18004: Fixes a couple of race condition bugs related to caching remote users.
authorLucas Di Pentima <lucas.dipentima@curii.com>
Tue, 17 Aug 2021 18:20:59 +0000 (15:20 -0300)
committerLucas Di Pentima <lucas.dipentima@curii.com>
Tue, 17 Aug 2021 18:20:59 +0000 (15:20 -0300)
Arvados-DCO-1.1-Signed-off-by: Lucas Di Pentima <lucas.dipentima@curii.com>

lib/controller/integration_test.go
services/api/app/models/api_client_authorization.rb

index 8a12f1d2fa2f02751f94cb91004e767425c8aa34..6851442054e1f49e8cde8c87dcced6d9eea0918a 100644 (file)
@@ -189,7 +189,7 @@ func (s *IntegrationSuite) TestGetCollectionByPDH(c *check.C) {
 }
 
 // Tests bug #18004
-func (s *IntegrationSuite) TestRemoteTokenCacheRace(c *check.C) {
+func (s *IntegrationSuite) TestRemoteUserAndTokenCacheRace(c *check.C) {
        conn1 := s.testClusters["z1111"].Conn()
        rootctx1, _, _ := s.testClusters["z1111"].RootClients()
        rootctx2, _, _ := s.testClusters["z2222"].RootClients()
@@ -208,7 +208,7 @@ func (s *IntegrationSuite) TestRemoteTokenCacheRace(c *check.C) {
                        defer wg2.Done()
                        wg1.Wait()
                        _, err := conn2.UserGetCurrent(rootctx2, arvados.GetOptions{})
-                       c.Check(err, check.IsNil)
+                       c.Check(err, check.IsNil, check.Commentf("warm up phase failed"))
                }()
        }
        wg1.Done()
@@ -224,7 +224,7 @@ func (s *IntegrationSuite) TestRemoteTokenCacheRace(c *check.C) {
                        wg1.Wait()
                        // Retrieve the remote collection from cluster z2222.
                        _, err := conn2.UserGetCurrent(userctx1, arvados.GetOptions{})
-                       c.Check(err, check.IsNil)
+                       c.Check(err, check.IsNil, check.Commentf("testing phase failed"))

Required action A:
State whether each statement agrees with the commit above, answering yes or no and quoting the deciding words.
(i) The bugs being fixed are race conditions related to caching remote users.
(ii) A code comment names z1111 as the cluster from which the remote collection is retrieved.
Required action B:
Answer the following questions from the commit above.
(i) Who is listed as the author?
(ii) To what is the function TestRemoteTokenCacheRace renamed?
(iii) What message is added to the error check that follows the call using userctx1?

Supplied material:

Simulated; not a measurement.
{"material": "amorphous Mg₀.₆Zr₀.₄O₁.₄ on monolayer MoS₂", "family": "amorphous insulators on monolayer channels", "design": {"channel": "MoS2", "host": "Mg", "guest": "Zr", "share": 0.4, "nitrogen": 0}, "what": "one periodic stack of amorphous Mg₀.₆Zr₀.₄O₁.₄ and monolayer MoS₂, with two interfaces", "formula": "Mg31Mo12Zr21H8O77S24", "method": "A stack is periodic, with one perfect trigonal prismatic sheet of 12 formula units between the two faces of a film of the insulator. The film was melted and quenched alone by the learned potential PET-MAD, with every mass set to 25 u, and four hydrogens on each face, which extra anions balance (two H₂O in an oxide). Restraints kept it within 21 Å, the anions apart, and each hydrogen on an anion near its face. That potential, with D3's dispersion, laid the sheet on the film and set the stack's height. Then r²SCAN+rVV10 relaxed its atoms for up to about eight steps at Γ, and r²SCAN at one other k-point lined up the sheet and the film's middle by the potentials at their atoms. The insulator's edges are medians over 6 cells of the glass alone, which PET-MAD quenched and r²SCAN relaxed. They are from PBE0 with 1/ε∞ of exact exchange, in one snapshot of PET-MAD's zero-point and 300 K vibrations. The sheet is cut from the 2H crystal, as r²SCAN+rVV10 relaxes that. Its edges are the free sheet's in HSE06, each moved as spin–orbit coupling moves r²SCAN's. The code is our DFT code, but for the crystal, the spin–orbit shifts and the glass's ε∞, which are VASP's.", "check_against_measurements": {"summary": "This method failed its check, against 20 barriers for holes by photoemission on MoS₂ and WS₂ of one or more layers. A change of insulator was 1.31 eV off (root mean square), where 0.5 was allowed and predicting no change gives 1.28. The values were 1.0 eV off, and the worst, one each of TiO₂ and ZnO, 2.5 eV. Three changes of channel on silica were 0.95 eV off, against 0.57. Six conduction edges by internal photoemission were from 0.4 eV too low to 1.4 eV too high. These figures are from before hydrogen was tethered to the anions in the melt. The channel's gap, which the barrier for electrons subtracts, is unchecked, as are the density, the permittivity and the bonds.", "properties": {}}, "caveats": ["The barriers rest on the dipoles of the film's faces, which the potential and the assumed amount of hydrogen set, and the standard errors leave that out. The potential feels no long-range field, and nothing keeps a film unpolarised. So a stack's barriers are for the film's middle, between faces whose own can differ by 2 eV. An insulator that is grown on a sheet may meet it quite differently, and its screening of the sheet's gap isn't included.", "A stack has a gap if r²SCAN gives it over 0.3 eV at its one k-point. The others are averaged in, and the mean is unsound if they are the majority.", "By our own rule, a cell is partly crystallised if its cations' strongest Bragg peak is over half a perfect crystal's. Glassy ones have 0.15 to 0.4 of it, and some lie between.", "The hybrid's gaps of these glasses can miss those of real films by about 2 eV either way. Silica's is 9.9 eV against a measured 8.9 (Afanas'ev and Stesmans, 2000).", "The quick quench leaves defects in some films, such as molecules of water, or silicon with under four anions."], "this_stack": {"electron_barrier_ev": 3.094, "hole_barrier_ev": 0.833, "r2scan_gap_at_one_k_point_ev": 1.475}, "mean_of_all_stacks": {"electron_barrier_ev": 2.899, "hole_barrier_ev": 1.03, "percent_with_a_gap": 100.0}, "partly_crystallised": false, "strongest_bragg_peak_of_the_cations": 0.307, "closest_pair_across_without_hydrogen": {"atoms": "S–O", "angstrom": 3.01}, "hydrogens_on_no_anion": 0, "quench_ps": 15.0, "structure_from_learned_potential": {"lattice_angstrom": [[11.0, 0.0, 0.0], [-5.5, 9.526, 0.0], [0.0, 0.0, 23.798]], "sites_fractional": [["Mo", 0.1773, 0.681, 0.0642], ["S", 0.8435, 0.3479, 0.0007], ["S", 0.8439, 0.3486, 0.1305], ["Mo", 0.3445, 0.0153, 0.0644], ["S", 0.0101, 0.6795, 0.9981], ["S", 0.0104, 0.6824, 0.1289], ["Mo", 0.1774, 0.1808, 0.0649], ["S", 0.8441, 0.8485, 0.9977], ["S", 0.8474, 0.8504, 0.1274], ["Mo", 0.3448, 0.5144, 0.0651], ["S", 0.0087, 0.1811, 0.9995], ["S", 0.0088, 0.1799, 0.13], ["Mo", 0.5109, 0.8484, 0.0637], ["S", 0.178, 0.5131, 0.0002], ["S", 0.1778, 0.5152, 0.1302], ["Mo", 0.5128, 0.3478, 0.0656], ["S", 0.1799, 0.0175, 0.9987], ["S", 0.1771, 0.0136, 0.1297], ["Mo", 0.6777,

Response area A:
(i) Yes: "Fixes a couple of race condition bugs related to caching remote users."
(ii) No: "Retrieve the remote collection from cluster z2222."

Response area B:
(i) Lucas Di Pentima
(ii) TestRemoteUserAndTokenCacheRace
(iii) "testing phase failed"